1. Complete Pipeline (Recommended)

Run the full LAVA pipeline for audio deepfake analysis:

from pipeline import load_model, run_pipeline
import torch

# Load pretrained models
autoencoder_path = "models/autoencoder.pt"
ada_model, device = load_model(
    model_class=AudioDeepfakeAttributionModel,
    model_path="models/ADA_model.pt",
    autoencoder_path=autoencoder_path
)
admr_model, _ = load_model(
    model_class=ADMR_model,
    model_path="models/ADMR_model.pt", 
    autoencoder_path=autoencoder_path
)

# Run pipeline on audio tensor
audio_tensor = torch.load("path/to/audio.pt")
thresholds = [0.85, 0.90]  # [ADA_threshold, ADMR_threshold] (example)
result = run_pipeline(audio_tensor, ada_model, admr_model, device, thresholds)

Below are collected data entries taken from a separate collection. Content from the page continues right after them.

When MgCd3S4 (space group I-42m) is calculated with PET-MAD-S 1.6 (machine-learned potential), the formation energy per atom is -1.04 eV/atom.
When Ag1 Cl7 Cs2 (space group I4/mmm) is calculated with PBEsol, the formation energy per atom is -1.06 eV/atom.
We ran MACE-MPA-0 (machine-learned potential) on ordered Ga0.75Al0.25N (space group Pm) and found that its formation energy per atom is -0.77 eV/atom.
We ran MACE-MPA-0 (machine-learned potential) on Ag3 Au1 Pd6 Sn2 (space group Cm) and found that its formation energy per atom is -0.30 eV/atom.
We ran AM05 on Ba1 Se3 Ti1 (space group P4mm) and found that its formation energy per atom is -1.42 eV/atom.
When Mg2GeSiAs4 (space group I-42m) is calculated with PET-MAD-S 1.6 (machine-learned potential), the formation energy per atom is -0.32 eV/atom.
When Hf1 Mo3 S6 Te2 (space group P3m1) is calculated with BEEF-vdW, the formation energy per atom is -0.80 eV/atom.
We ran r2SCAN on Na2Ga2O2SSe (space group Pm) and found that its formation energy per atom is -1.57 eV/atom.
When WNb2VC4 (space group Pmm2) is calculated with HSE06 (remark: doubtful: it includes the strain energy of another functional's geometry), the formation energy per atom is -0.15 eV/atom.
When HfTiN2 (space group I41/amd) is calculated with AM05, the formation energy per atom is -2.05 eV/atom.
We ran PBEsol on AuIn2AsTe2 (space group I-4m2) and found that its formation energy per atom is -0.18 eV/atom.
We ran r2SCAN on InB3P2As2 (space group Cm) and found that its formation energy per atom is -0.05 eV/atom.
When Au1 Cu1 In4 (space group P4/mmm) is calculated with PBEsol, the formation energy per atom is -0.14 eV/atom.
We ran r2SCAN+D3(BJ) on Ga2 H6 Sr1 (space group R3m) and found that its formation energy per atom is -0.09 eV/atom.
We ran PET-OMAD-S (machine-learned potential) on TaNb3PN3 (space group Cm) and found that its formation energy per atom is -1.08 eV/atom.
We ran r2SCAN on NbTaV (space group Imma) and found that its formation energy per atom is 0.06 eV/atom.
When Cs2 K1 Rb1 Te2 (space group P-4m2) is calculated with HSE06, the formation energy per atom is -1.12 eV/atom.
We ran MACE-MPA-0 (machine-learned potential) on Au1 Zn4 (space group I4/mmm) and found that its formation energy per atom is -0.09 eV/atom.
When In1 Zr2 (space group I4/mmm) is calculated with PBEsol, the formation energy per atom is -0.26 eV/atom.
We ran LDA on Ca1 Cu1 Se3 Y1 (space group Cmcm) (remark: doubtful: it includes the strain energy of another functional's geometry) and found that its formation energy per atom is -1.54 eV/atom.
When Au3 K1 Na2 P2 (space group R-3m) is calculated with r2SCAN, the formation energy per atom is -0.52 eV/atom.
When H1 In1 O3 Sr2 (space group I4mm) is calculated with r2SCAN+D3(BJ) (remark: doubtful: it includes the strain energy of another functional's geometry), the formation energy per atom is -2.12 eV/atom.
We ran r2SCAN+rVV10+SOC on Na2YInI6 (space group R3) and found that its formation energy per atom is -1.54 eV/atom.
We ran r2SCAN+D3(BJ) on C1 Ga1 Sc3 (space group P6_3/mmc) and found that its formation energy per atom is -0.71 eV/atom.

print(f"Dataset Attribution: {result['ADA']}")
print(f"Model Recognition: {result['ADMR']}")

2. Error Propagation Testing

Analyze how errors propagate through the pipeline:

from tester import error_propagation_test, ErrorPropagationDataset
from torch.utils.data import DataLoader

# Create test dataset
test_dataset = ErrorPropagationDataset(
    for_fake_dir="/path/to/FOR/fake",
    for_real_dir="/path/to/FOR/real",
    avs_fake_dir="/path/to/ASVspoof2021/fake",
    avs_real_dir="/path/to/ASVspoof2021/real",
    codec_real_dir="/path/to/CodecFake/real",
    codec_csvfile="/path/to/csv/codecfake/test.csv"
)
test_loader = DataLoader(test_dataset, batch_size=16, shuffle=False)

# Run error propagation analysis
ada_true, ada_pred, admr_true, admr_pred, valid_mask = error_propagation_test(
    ada_model, admr_model, test_loader, device
)

3. Generalization Testing

Test model performance on unseen datasets:

from tester import generalization_test, GeneralizationDataset

# Create generalization dataset (ASVspoof2019LA)
gen_dataset = GeneralizationDataset(
    avs19LA_fake_dir="/path/to/ASVspoof2019LA/fake"
)
gen_loader = DataLoader(gen_dataset, batch_size=16, shuffle=False)

# Run generalization test
generalization_test(gen_loader, ada_model, admr_model, device)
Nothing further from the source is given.